Product Business Cases Suck: Find Out Why and What to Do About It
Traditionally, product business cases have been constructed around the facets of scope, cost and time. These methods are out of date in a world where agile is the product development methodology of choice. The scope is constantly reprioritised based on customer insight, and therefore the project outcomes, timings and costs are affected by each sprint and team learning.
In this article, we make the case for a better way of managing scope, cost and risk in the face of uncertainty.
Business cases for agile projects should consider what we think of as Product Future Value (PFV) as it embraces risk and uncertainty and allows for multiple potential benefits as customer input is continuously integrated.
The Need for Product Future Value
Current methods of project budgeting, such as net present value (NPV) and internal rate of return (IRR), have been the tools of choice for many decades.
However, these methods lack the sophistication needed to handle scenarios where there are high degrees of uncertainty.
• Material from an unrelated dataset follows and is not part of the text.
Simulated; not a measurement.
{"formula": "Ba2Zn5Si", "space_group": "Cmcm", "property": "Bader charges", "method": {"name": "r²SCAN, with Bader's analysis of the density", "program": "our DFT code", "known_error": "In our tests on over 100 crystals, our DFT code's and VASP's mean charges of an element differed by 0.01 e in the median, and by about 0.3 e at most, in perchlorates, where our DFT code's match a calculation with all the electrons."}, "notes": ["Sites are numbered by element in the order of the structure's list, and are given only where an element's atoms differ by 0.05 e or more.", "A Bader charge is not an oxidation state: in a salt it's usually smaller, and in an alloy it also counts how the atoms share the space.", "Our own script averages the atoms' charges, and gives any maximum of the density on a bond between two like atoms of a non-metal or metalloid to those atoms.", "Electrons between the atoms, as in an electride, count as an atom's unless the density has a maximum there."], "structure": {"cell": {"a": 4.899, "b": 16.753, "c": 9.094}, "sites": [["Ba", "4a", 0, 0, 0], ["Ba", "4c", 0, 0.2114, 0.25], ["Zn", "4c", 0, 0.4149, 0.25], ["Zn", "8f", 0, 0.1861, 0.6087], ["Zn", "8f", 0, 0.3526, 0.5172], ["Si", "4c", 0, 0.5647, 0.25]], "relaxed_in": "r²SCAN", "starting_structure": "a calculated one from the Alexandria database"}, "values": {"mean_charges_e": {"Ba": 1.17, "Zn": -0.27, "Si": -1.02}, "charges_of_unlike_sites_e": {"Ba1": 1.22, "Ba2": 1.13, "Zn1": -0.15, "Zn2": -0.32, "Zn3": -0.27}, "mean_basin_volumes_Å3": {"Ba": 26.3, "Zn": 20.8, "Si": 30.0}}, "ground_state": {"method": "r²SCAN", "program": "our DFT code", "energy_above_hull_meV_per_atom": 105, "magnetic_order": "none"}, "run_times": {"this_property": ["Our DFT code, r²SCAN single point with Bader charges (16 atoms, 240 k-points): 12 s on 16 vCPUs (AMD EPYC)."]}}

Sources of this uncertainty might include unqualified risks (known unknowns), unforeseen risks (unknown unknowns), wide variations in the business value created through the investment, or significant lowering of implementation costs.
Technology projects are infamous for breaching their planning constraints. Recovering from these breaches inevitably results in one or more of the following: additional costs being allocated to resources in order to deliver on time; increased allotted time (usually incurring more cost); reduction in the scope of the project such that cost and time windows are maintained; or acceptance of a lower level of quality for the sake of product release.
Managing project budgets in this way is not only problematic, but also constitutes a missed opportunity. Negative NPV and the inability to model risks means vital projects never get off the ground. NPV also encourages a fear-driven approach to budget management leading some organisations to stick their heads in the sand, rather than face an uncomfortable, if somewhat likely, future.
How could Product Future Value thinking (PFV) help with these challenges?
PFV encourages optimism about the future potential of newly deployed products and technology, and uncovers new ways to add business value, as illustrated by the diagram below.
The comparison above demonstrates the limitations of the NPV based approach and shows the additional dimensions taken into account in PFV thinking.
PFV offers value in learning and ever-changing opportunity, especially in the case of agile where customer input can affect product development at any time.
A More Strategic Role for Finance
Future Value thinking requires a more expansive view of opportunities and risks, but also a different way of working with finance teams.
For instance, does the finance department understand what value the project is bringing to a business or are they primarily focused on costs?
Finance managers could add greater value by developing a more comprehensive understanding of the business value a project is expected to bring. Conversely, project teams should engage finance departments in authentic discussions that are just as focused on future value as they are on containing risk.
One way to strengthen this engagement is for finance teams to become more embedded in projects, as suggested in this article in Finance Monthly. Finance managers can therefore learn about the changing value of the project over time, while removing the constraints of a fixed budget. After all, agile processes are incremental, so it makes sense that the budgetary practice of agile projects should also be incremental, as pointed out by Alan Morgan from the Swiss Institute for Agile Risk Management.
Implementing future value requires that project financial management be updated to properly support agile approaches, and requires that the full scope of risks and opportunities are included in discussions.
Product Balanced Scorecard
Having made our argument for a future-focused view of business case management, this is only one aspect.
We propose that a broader perspective can be achieved through the implementation of a product balanced scorecard, of which the financial value is just one quadrant.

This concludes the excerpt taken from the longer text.